I have found this problem related to the topic Generating Functions in a textbook in Combinatorics. Even though I have some (but not very advanced) training in this topic, especially in the theoretical field (definitions, relations, properties of both $\text{ordgen}$ and $\text{expgen}$, with formulae for manipulating different sequences, as well as knowledge of Differential Calculus topics needed here - series expansions especially). However, I did not encouner any problem of this type so far related to generating functions. I am searching for a solution related with the topic of generating function, as well as some explanations connecting this theoretical topic with combinatorics.

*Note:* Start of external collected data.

A slab (Ag2Ge6Hf24O109Si24), relaxed in r2SCAN:
165
Lattice="10.5 0 0 0 10.5 0 0 0 29" pbc="T T F"
O 8.34 2.939 5.115
O 9.342 5.638 5.354
O 2.795 9.296 5.545
O 4.373 0.968 5.703
O 0.444 3.66 5.713
O 0.24 7.899 5.679
Si 9.357 4.074 5.801
O 2.63 5.498 5.819
O 7.881 7.636 6.075
O 5.598 9.187 6.125
O 5.832 3.13 6.243
Si 9.432 7.019 6.222
O 2.979 3.093 6.32
Si 4.148 9.952 6.25
Si 1.805 4.212 6.445
O 5.072 6.774 6.413
Si 1.552 8.604 6.418
Si 7.42 2.819 6.523
Si 4.413 2.364 6.551
Si 6.339 7.835 6.689
Si 3.541 6.37 6.868
O 8.438 3.956 7.199
O 2.469 7.542 7.283
O 0.802 9.751 7.282
O 7.462 1.465 7.457
O 9.897 6.681 7.762
O 3.784 10.035 7.843
O 1.189 4.68 7.902
O 4.423 2.023 8.14
O 3.766 5.393 8.143
O 6.7 7.83 8.267
Si 0.62 0.262 8.521
O 9.77 1.144 8.507
O 1.883 1.278 8.521
Si 3.447 0.871 8.704
Si 0.252 5.694 8.763
Si 8.202 1.289 8.911
O 5.881 5.628 9.537
O 7.816 2.638 9.716
O 9.704 4.848 9.669
Si 4.292 5.359 9.654
Si 6.596 7.092 9.7
O 0.695 9.814 9.828
O 7.877 0.065 9.939
O 1.103 6.53 9.867
O 3.764 0.726 10.263
O 8.001 6.726 10.384
O 3.6 4.106 10.495
O 5.798 8.136 10.62
Si 8.894 5.489 10.921
O 3.842 6.404 10.87
Si 7.521 2.869 11.288
Si 0.7 9.688 11.442
Si 0.905 6.666 11.49
Si 8.201 0.038 11.569
O 5.938 2.925 11.567
O 8.144 4.301 11.716
Si 3.427 0.483 11.821
Si 3.316 5.135 11.778
O 9.932 6.186 11.938
O 1.143 8.194 11.901
O 9.666 9.95 11.886
O 1.853 0.166 12.014
O 8.157 1.596 12.078
Si 5.666 8.816 12.07
O 4.36 9.736 12.222
O 1.866 5.6 12.284
O 7.043 9.671 12.281
O 3.769 1.746 12.783
Ge 4.996 2.943 13.027
O 4.116 4.521 13.062
O 5.464 7.664 13.211
O 0.08 1.088 14.126
O 5.983 2.946 14.426
Ag 9.604 2.913 14.524
Ge 5.778 8.04 14.891
O 5.802 9.794 14.922
Ag 4.055 5.541 15.17
O 7.317 7.336 15.187
Ge 0.832 0.804 15.618
O 2.346 1.818 15.69
O 8.438 4.311 15.725
O 7.824 1.015 16.057
Hf 7.043 2.934 16.134
O 4.671 7.549 16.16
O 0.948 9.62 16.22
Ge 6.384 0.11 16.321
Hf 7.834 6.082 16.597
O 1.131 4.033 16.681
O 9.739 7.014 16.689
O 5.328 1.471 16.779
Si 2.392 3.003 16.79
O 3.694 4.004 16.844
O 10.466 1.466 17.002
O 6.165 4.63 16.962
Hf 0.148 5.411 17.721
Hf 0.031 8.697 17.661
O 6.088 9.692 17.821
O 6.753 6.96 18.061
O 2.59 2.181 18.219
O 7.764 2.56 18.233
Ge 4.868 4.515 18.22
Hf 4.912 7.936 18.277
O 8.845 9.718 18.287
O 8.79 5.411 18.383
O 1.166 7.02 18.429
Hf 9.308 1.252 18.531
Hf 4.472 0.944 18.571
O 3.938 6.079 18.555
O 3.537 9.575 18.561
O 4.965 2.885 18.987
O 0.813 9.644 19.288
O 0.96 4.651 19.426
O 0.1 2.07 19.724
O 5.997 4.825 19.666
O 5.887 0.79 19.923
Hf 2.334 6.084 19.93
Hf 7.533 6.123 19.882
Hf 7.296 9.582 19.878
Hf 1.815 2.784 19.998
Hf 6.83 2.838 20.008
O 5.804 8.202 20.014
Ge 2.36 9.639 20.023
O 2.994 0.833 20.38
O 8.328 0.883 20.387
O 8.452 7.913 20.41
O 2.972 7.985 20.44
O 8.273 4.3 20.536
O 3.193 4.359 20.488
O 1.976 2.649 22.076
O 7.228 2.648 22.066
O 1.977 6.147 22.077
O 7.228 6.148 22.066
O 7.227 9.649 22.067
O 1.976 9.65 22.077
O 4.502 2.644 22.271
O 9.755 2.645 22.267
O 4.502 6.143 22.27
O 9.755 6.146 22.265
O 4.502 9.644 22.271
O 9.754 9.644 22.268
Hf 3.389 0.895 22.563
Hf 8.641 0.894 22.551
Hf 3.389 4.394 22.563
Hf 8.641 4.395 22.551
Hf 3.39 7.894 22.562
Hf 8.642 7.894 22.551
Hf 0.724 2.644 23.659
Hf 5.978 2.643 23.653
Hf 0.723 6.144 23.659
Hf 5.978 6.143 23.652
Hf 0.724 9.643 23.659
Hf 5.978 9.643 23.653
O 2.018 0.897 24.036
O 7.271 0.897 24.023
O 2.018 4.394 24.035
O 7.271 4.396 24.022
O 2.019 7.896 24.033
O 7.27 7.896 24.021
O 4.831 0.893 24.084
O 10.077 0.894 24.079
O 4.831 4.394 24.084
O 10.077 4.395 24.081
O 4.83 7.893 24.084
O 10.076 7.893 24.081

A slab (Ag2Ge6Hf24O109Si24), relaxed in r2SCAN:
165
Lattice="10.5 0 0 0 10.5 0 0 0 29" pbc="T T F"
O 6.88 1.986 5.307
O 9.453 3.037 5.297
O 0.9 5.006 5.4
O 8.8 5.603 5.521
O 7.811 8.13 5.542
O 8.746 0.333 5.68
O 3.539 5.602 5.698
O 6.226 5.941 5.8
Si 8.409 1.913 5.883
Si 9.922 4.499 5.917
O 1.839 7.519 5.911
O 4.389 0.881 5.959
O 4.967 3.49 6.006
Si 7.684 6.596 6.144
Si 5.539 1.998 6.23
Si 2.026 5.938 6.164
O 10.185 8.838 6.229
O 2.057 10.131 6.211
Si 4.941 5.082 6.317
Si 8.664 9.329 6.29
Si 1.22 8.806 6.654
Si 3.386 0.126 7.001
O 8.416 2.32 7.454
O 10.035 4.465 7.546
O 3.985 9.291 7.687
O 5.978 1.661 7.776
O 1.813 5.718 7.765
O 7.998 6.759 7.758
O 8.048 9.364 7.81
O 4.933 5.23 7.92
O 3.024 1.074 8.244
O 1.68 3.224 8.343
O 1.264 8.725 8.275
Si 0.859 4.606 8.46
O 5.887 7.891 8.469
Si 7.259 2.281 8.569
Si 7.469 8.053 8.61
Si 4.512 8.521 8.988
Si 2.801 2.375 9.143
O 6.732 3.694 9.175
Si 5.242 4.38 9.245
O 4.159 3.183 9.364
O 10.052 10.195 9.534
O 3.665 7.34 9.642
O 7.901 1.386 9.749
Si 0.663 9.02 9.714
O 0.388 5.012 9.927
O 7.778 8.28 10.217
O 4.8 9.603 10.202
Si 9.204 0.746 10.434
O 0.109 7.652 10.398
O 5.074 5.385 10.463
O 2.283 2.001 10.64
O 1.784 9.635 10.724
O 10.196 1.867 11.035
Si 0.696 6.227 10.953
Si 3.891 6.369 11.098
O 2.245 6.286 11.22
Si 1.13 2.06 11.747
Si 7.814 9.019 11.675
Si 4.853 9.115 11.745
O 8.662 10.398 11.69
O 4.638 7.552 11.969
O 10.42 5.808 12.321
O 6.357 9.408 12.286
Si 2.047 9.832 12.288
O 3.851 5.287 12.548
O 1.109 3.408 12.598
O 3.637 9.846 12.596
O 1.454 0.799 12.826
O 8.666 8.149 12.762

Edit: I am also familiar with normal combinatorial elements (binomials and multinomials, arrangements, including Pascal recursivity) and with some info about permutations and there properties in combinatorics and probability.

Answer 1

$\displaystyle \left[\frac{n}{k}\right]=(n-k+1)\left[\frac{n-1}{k-1}\right]+k\left[\frac{n-1}{k}\right]$ for $1\le k\le n$

$\left[\frac{n}{k}\right]$ is the same as the Eulerian number $A(n, k-1)$, as Alexander Burstein points out. While $\left[\frac n0\right]=\left[\frac {n-1}{n}\right]=0$ if $n\gt0$ by definition, we stipulate $\left[\frac00\right]=1$.

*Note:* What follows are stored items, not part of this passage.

Relaxed surfaces of FeV4Mn15N20 (P4/m)

Miller indices refer to the conventional cell with roughly a = 9.4 Å, c = 4.1 Å. A slab's termination, or an adsorbate's site, needn't be the most stable one. Unless it was free, the lattice is the bulk crystal's, which may come from another functional.

A (001) slab (2 Fe, 30 Mn, 40 N and 8 V atoms, net moment 21.7 μB), relaxed in r2SCAN with the first 40 atoms held:
80
Lattice="9.2809 0 0 0.0796 9.3422 0 0 0 20.8695" pbc="T T F"
Mn 4.64 0 5.948
N 0 0 5.963
Mn 7.441 0.921 6
Mn 0.936 1.867 6.012
N 5.567 1.853 6.027
Mn 3.728 2.807 6.017
Mn 6.519 3.718 6.013
N 1.89 3.755 6.045
Mn 0.04 4.671 5.978
Mn 2.842 5.624 6.013
N 7.47 5.587 6.045
Mn 5.632 6.535 6.017
N 3.794 7.489 6.027
Mn 8.424 7.475 6.012
Mn 1.92 8.421 6
N 2.781 0.948 6.087
N 8.371 2.789 6.084
N 4.68 4.671 6.092
N 0.99 6.553 6.084
N 6.579 8.394 6.087
Fe 0 0 8.133
N 4.64 0 8.133
N 7.417 0.932 8.133
Mn 2.752 0.966 8.133
V 5.505 1.797 8.133
N 0.96 1.927 8.133
N 3.69 2.841 8.133
Mn 8.354 2.772 8.133
N 6.5 3.692 8.133
V 1.804 3.807 8.133
N 0.04 4.671 8.133
Mn 4.68 4.671 8.133
V 7.556 5.535 8.133
N 2.86 5.65 8.133
N 5.67 6.501 8.133
Mn 1.006 6.571 8.133
N 8.401 7.415 8.133
V 3.856 7.545 8.133
N 1.944 8.41 8.133
Mn 6.608 8.376 8.133
N 4.68 4.671 10.149
N 0 0 10.21
Mn 7.458 0.908 10.199
N 2.776 0.955 10.154
Mn 0.931 1.845 10.22
N 5.568 1.845 10.213
Mn 3.722 2.811 10.192
N 8.383 2.794 10.156
Mn 6.508 3.687 10.234
N 1.895 3.751 10.204
Mn 0.04 4.671 10.225
N 7.466 5.591 10.204
Mn 2.852 5.655 10.234
N 0.978 6.549 10.156
Mn 5.638 6.531 10.192
N 3.792 7.498 10.213
Mn 8.429 7.497 10.22
Mn 1.903 8.434 10.199
N 6.585 8.387 10.154
Mn 4.64 0 10.313
V 5.617 1.946 12.106
V 1.931 3.725 12.1
V 7.43 5.617 12.1
V 3.743 7.396 12.106
Fe 0 0 12.217
N 0.04 4.671 12.246
N 4.64 0 12.309
N 7.357 0.976 12.286
N 0.979 1.925 12.336
N 3.811 2.771 12.276
N 6.533 3.731 12.318
N 2.828 5.611 12.318
N 5.549 6.571 12.276
N 8.382 7.418 12.336
N 2.003 8.366 12.286
Mn 2.795 0.949 12.375
Mn 8.419 2.828 12.366
Mn 4.68 4.671 12.355
Mn 0.941 6.514 12.366
Mn 6.565 8.393 12.375

A (001) slab with NH3 added as an adsorbate (2 Fe, 3 H, 30 Mn, 41 N and 8 V atoms, net moment 22.4 μB), relaxed in r2SCAN with the first 40 atoms held:
84
Lattice="9.2809 0 0 0.0796 9.3422 0 0 0 20.8695" pbc="T T F"
Mn 4.64 0 5.948
N 0 0 5.963
Mn 7.441 0.921 6
Mn 0.936 1.867 6.012
N 5.567 1.853 6.027
Mn 3.728 2.807 6.017
Mn 6.519 3.718 6.013
N 1.89 3.755 6.045
Mn 0.04 4.671 5.978
Mn 2.842 5.624 6.013
N 7.47 5.587 6.045
Mn 5.632 6.535 6.017
N 3.794 7.489 6.027
Mn 8.424 7.475 6.012
Mn 1.92 8.421 6
N 2.781 0.948 6.087
N 8.371 2.789 6.084
N 4.68 4.671 6.092
N 0.99 6.553 6.084
N 6.579 8.394 6.087
Fe 0 0 8.133
N 4.64 0 8.133
N 7.417 0.932 8.133
Mn 2.752 0.966 8.133
V 5.505 1.797 8.133
N 0.96 1.927 8.133
N 3.69 2.841 8.133
Mn 8.354 2.772 8.133
N 6.5 3.692 8.133
V 1.804 3.807 8.133
N 0.04 4.671 8.133
Mn 4.68 4.671 8.133
V 7.556 5.535 8.133
N 2.86 5.65 8.133
N 5.67 6.501 8.133
Mn 1.006 6.571 8.133
N 8.401 7.415 8.133
V 3.856 7.545 8.133
N 1.944 8.41 8.133
Mn 6.608 8.376 8.133
N 2.772 0.958 10.149
N 4.682 4.669 10.142
Mn 7.467 0.894 10.204
Mn 0.915 1.83 10.21
N 5.563 1.839 10.208
Mn 3.756 2.795 10.171
N 8.379 2.795 10.154
N 1.903 3.75 10.208
Mn 6.504 3.687 10.233
Mn 9.308 4.68 10.204
N 7.483 5.589 10.194
Mn 2.865 5.674 10.235
N 0.982 6.55 10.151
Mn 5.645 6.536 10.195
N 3.798 7.509 10.206
Mn 8.431 7.495 10.223
Mn 1.915 8.429 10.196
N 6.592 8.386 10.179
N 9.347 9.335 10.214
Mn 4.644 0 10.309
V 1.915 3.736 12.032
V 5.662 1.882 12.101
V 7.414 5.608 12.089
V 3.825 7.474 12.094
N 0.062 4.665 12.247
Fe 0.183 9.274 12.211
N 4.603 0.014 12.332
N 7.335 1.028 12.311
N 0.951 1.925 12.324
N 3.759 2.803 12.267
Mn 8.415 2.839 12.349
N 6.51 3.757 12.32
Mn 4.661 4.673 12.34
N 2.822 5.609 12.298
N 5.533 6.543 12.286
N 8.414 7.404 12.34
N 1.99 8.368 12.29
Mn 2.772 0.98 12.356
Mn 0.962 6.505 12.354
Mn 6.6 8.377 12.476
N 6.54 8.463 14.721
H 5.647 8.853 15
H 7.271 9.07 15.072
H 6.643 7.557 15.163

A (001) slab with NH3 added as an adsorbate (2 Fe, 3 H, 30 Mn, 41 N and 8 V atoms, net moment 20.9 μB), relaxed in r2SCAN with the first 40 atoms held:
84
Lattice="9.2809 0 0 0.0796 9.3422 0 0 0 20.8695" pbc="T T F"
Mn 2.793 0.939 5.966
N 7.35 0.977 6.047
N 0.976 1.923 6.005
N 3.812 2.766 6.046
Mn 8.412 2.83 5.975
N 6.531 3.732 6.031
Mn 4.68 4.671 5.973
N 2.829 5.61 6.031
Mn 0.948 6.512 5.975
N 5.548 6.576 6.046
N 8.384 7.419 6.005
N 2.011 8.365 6.047
Mn 6.568 8.403 5.966
Fe 0 0 6.133
N 4.64 0 6.074
N 0.04 4.671 6.1
V 5.585 1.933 6.243
V 1.929 3.729 6.232
V 7.432 5.614 6.232
V 3.775 7.409 6.243
N 0 0 8.133
Mn 4.64 0 8.133
Mn 7.428 0.92 8.133
N 2.773 0.952 8.133
N 5.562 1.85 8.133
Mn 0.927 1.852 8.133
Mn 3.717 2.812 8.133
N 8.368 2.787 8.133
Mn 6.501 3.694 8.133
N 1.884 3.755 8.133
Mn 0.04 4.671 8.133
N 4.68 4.671 8.133
Mn 2.859 5.649 8.133
N 7.476 5.587 8.133
Mn 5.643 6.53 8.133
N 0.993 6.555 8.133
N 3.798 7.492 8.133
Mn 8.434 7.49 8.133
Mn 1.933 8.423 8.133
N 6.588 8.391 8.133
N 3.699 2.834 10.144
N 5.661 6.508 10.144
Fe 0.001 0.001 10.221
N 4.641 0 10.202
N 7.422 0.933 10.155
Mn 2.776 0.955 10.218
N 0.964 1.918 10.172
Mn 8.364 2.791 10.213
N 6.508 3.705 10.172
N 0.04 4.671 10.164
Mn 4.68 4.671 10.203
N 2.852 5.637 10.172
Mn 0.996 6.551 10.213
N 8.397 7.424 10.171
N 1.939 8.409 10.155
Mn 6.586 8.387 10.218
V 5.521 1.807 10.268
V 1.805 3.803 10.26
V 7.555 5.539 10.259
V 3.839 7.535 10.268
N 2.765 0.955 12.247
N 8.373 2.795 12.25
N 4.68 4.671 12.242
N 6.596 8.387 12.247
Mn 7.445 0.925 12.31
Mn 0.934 1.86 12.328
N 5.583 1.878 12.337
Mn 3.731 2.808 12.298
N 1.889 3.745 12.311
Mn 6.519 3.722 12.342
Mn 0.04 4.671 12.34
Mn 2.841 5.62 12.343
N 7.471 5.597 12.31
N 0.987 6.548 12.25
Mn 5.628 6.535 12.298
N 3.776 7.465 12.338
Mn 8.427 7.483 12.325
Mn 1.915 8.418 12.311
N 0 0 12.388
Mn 4.638 0.001 12.519
N 4.787 9.319 14.789
H 5.637 8.853 15.085
H 4.719 0.916 15.17
H 4.002 8.821 15.192

A (001) slab (2 Fe, 30 Mn, 40 N and 8 V atoms, net moment 22.8 μB), relaxed in r2SCAN with the first 40 atoms held:
80
Lattice="9.2809 0 0 0.0796 9.3422 0 0 0 20.8695" pbc="T T F"
Mn 4.64 0 5.948
N 0 0 5.963
Mn 7.441 0.921 6
Mn 0.936 1.867 6.012
N 5.567 1.853 6.027
Mn 3.728 2.807 6.017
Mn 6.519 3.718 6.013
N 1.89 3.755 6.045
Mn 0.04 4.671 5.978
Mn 2.842 5.624 6.013
N 7.47 5.587 6.045
Mn 5.632 6.535 6.017
N 3.794 7.489 6.027
Mn 8.424 7.475 6.012
Mn 1.92 8.421 6
N 2.781 0.948 6.087
N 8.371 2.789 6.084
N 4.68 4.671 6.092
N 0.99 6.553 6.084
N 6.579 8.394 6.087
Fe 0 0 8.133
N 4.64 0 8.133
N 7.417 0.932 8.133
Mn 2.752 0.966 8.133
V 5.505 1.797 8.133
N 0.96 1.927 8.133
N 3.69 2.841 8.133
Mn 8.354 2.772 8.133
N 6.5 3.692 8.133
V 1.804 3.807 8.133
N 0.04 4.671 8.133
Mn 4.68 4.671 8.133
V 7.556 5.535 8.133
N 2.86 5.65 8.133
N 5.67 6.501 8.133
Mn 1.006 6.571 8.133
N 8.401 7.415 8.133
V 3.856 7.545 8.133
N 1.944 8.41 8.133
Mn 6.608 8.376 8.133
N 2.768 0.948 10.15
N 4.686 4.679 10.144
Mn 7.463 0.899 10.19
Mn 0.915 1.829 10.211
N 5.563 1.831 10.219
Mn 3.76 2.79 10.171
N 8.381 2.792 10.154
Mn 6.506 3.679 10.232
N 1.908 3.76 10.215
Mn 9.308 4.681 10.206
N 7.487 5.584 10.189
Mn 2.874 5.696 10.243
Mn 5.636 6.528 10.179
N 0.983 6.558 10.151
N 3.794 7.502 10.227
Mn 8.429 7.498 10.214
Mn 1.905 8.434 10.183
N 6.583 8.377 10.156
N 9.337 9.338 10.209
Mn 4.704 9.32 10.325
V 1.92 3.744 12.035
V 5.68 1.9 12.115
V 7.417 5.612 12.082
N 0.072 4.661 12.244
N 5.577 6.538 12.239
V 3.766 7.453 12.196
Fe 0.155 9.287 12.222
N 7.326 0.989 12.291
N 0.963 1.93 12.319
N 3.76 2.801 12.256
N 6.518 3.738 12.316
Mn 4.673 4.673 12.344
N 2.827 5.615 12.33
N 8.384 7.411 12.334
N 1.958 8.387 12.26
Mn 2.775 0.97 12.365
Mn 8.426 2.837 12.355
Mn 0.95 6.516 12.356
Mn 6.569 8.368 12.37
N 4.7 9.338 12.351

A (001) slab (2 Fe, 30 Mn, 40 N and 8 V atoms, net moment 20.8 μB), relaxed in r2SCAN with the first 40 atoms held:
80
Lattice="9.2809 0 0 0.0796 9.3422 0 0 0 20.8695" pbc="T T F"
Mn 2.793 0.939 5.966
N 7.35 0.977 6.047
N 0.976 1.923 6.005
N 3.812 2.766 6.046
Mn 8.412 2.83 5.975
N 6.531 3.732 6.031
Mn 4.68 4.671 5.973
N 2.829 5.61 6.031
Mn 0.948 6.512 5.975
N 5.548 6.576 6.046
N 8.384 7.419 6.005
N 2.011 8.365 6.047
Mn 6.568 8.403 5.966
Fe 0 0 6.133
N 4.64 0 6.074
N 0.04 4.671 6.1
V 5.585 1.933 6.243
V 1.929 3.729 6.232
V 7.432 5.614 6.232
V 3.775 7.409 6.243
N 0 0 8.133
Mn 4.64 0 8.133
Mn 7.428 0.92 8.133
N 2.773 0.952 8.133
N 5.562 1.85 8.133
Mn 0.927 1.852 8.133
Mn 3.717 2.812 8.133
N 8.368 2.787 8.133
Mn 6.501 3.694 8.133
N 1.884 3.755 8.133
Mn 0.04 4.671 8.133
N 4.68 4.671 8.133
Mn 2.859 5.649 8.133
N 7.476 5.587 8.133
Mn 5.643 6.53 8.133
N 0.993 6.555 8.133
N 3.798 7.492 8.133
Mn 8.434 7.49 8.133
Mn 1.933 8.423 8.133
N 6.588 8.391 8.133
N 3.698 2.836 10.144
N 5.663 6.506 10.144
Fe -0.001 -0.001 10.226
N 4.641 0 10.189
N 7.422 0.933 10.153
Mn 2.78 0.952 10.213
N 0.965 1.918 10.175
Mn 8.366 2.786 10.216
N 6.509 3.705 10.175
N 0.04 4.671 10.165
Mn 4.68 4.671 10.209
N 2.851 5.638 10.175
Mn 0.994 6.556 10.216
N 8.396 7.424 10.174
N 1.938 8.411 10.153
Mn 6.581 8.39 10.213
V 5.531 1.833 10.253
V 1.809 3.803 10.265
V 7.551 5.538 10.265
V 3.83 7.509 10.253
N 2.786 0.945 12.245
N 4.68 4.671 12.244
N 6.575 8.398 12.245
Mn 7.442 0.924 12.328
Mn 0.938 1.858 12.336
N 5.576 1.858 12.331
Mn 3.738 2.804 12.314
N 8.377 2.793 12.25
N 1.892 3.747 12.31
Mn 0.04 4.671 12.342
N 7.468 5.595 12.31
N 0.983 6.55 12.251
Mn 5.622 6.539 12.315
N 3.785 7.484 12.331
Mn 8.422 7.484 12.336
Mn 1.918 8.418 12.328
N 0 -0.001 12.382
Mn 4.641 0 12.402
Mn 6.521 3.723 12.358
Mn 2.839 5.62 12.358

Since $$A(n,m) = (n-m)A(n-1,m-1)+(m+1)A(n-1,m)$$ for $1\le m\le n-1$ as mentioned in the Wikipedia article, we have, for $2\le k\le n$, $$ \begin{aligned} \left[\frac{n}{k}\right]&=A(n,k-1)\\ &=(n-k+1)A(n-1,k-2)+kA(n-1,k-1)\\ &=(n-k+1)\left[\frac{n-1}{k-1}\right]+k\left[\frac{n-1}{k}\right] \end{aligned}$$ This is the wanted "Pascal Triangle type recurrence formula".

A simple direct proof

Given a sequence, let us call a consecutive increasing subsequence that cannot be extended to a longer consecutive increasing subsequence a block of the given sequence. $\left[\frac{n}{k}\right]$ is the number of permutations of $(1,2,\cdots,n)$ with $k$ blocks.

Note that every permutation of $(1,2,\cdots, n)$ can be obtain from a permutation of $(1,2,\cdots, n-1)$ by inserting $n$ somewhere.

• If $n$ is inserted right after the end of a block, the number of blocks will not change.

• Otherwise, $n$ is inserted elsewhere, i.e.,

  • inside some block, in which case that block will split into two blocks;
  • or at the very front of the whole permutation, in which case $n$ itself forms a new block.

  The number of blocks will increase by $1$.

So, to obtain permutations of $1,2,\cdots,n$ with $k$ blocks, we can

• either insert $n$ right after the end of one of $k$ blocks of a permutation of $1,2\cdots,n-1$ with $k$ blocks,
• or insert $n$ at one of all $n$ positions except right after the end of one of $k-1$ blocks of a permutation of $1,2,\cdots, n-1$ with $k-1$ blocks.

Combining the two cases above, we obtain $$\left[\frac{n}{k}\right]=k\left[\frac{n-1}{k}\right]+(n-(k-1))\left[\frac{n-1}{k-1}\right]\quad \forall 1\le k\le n.$$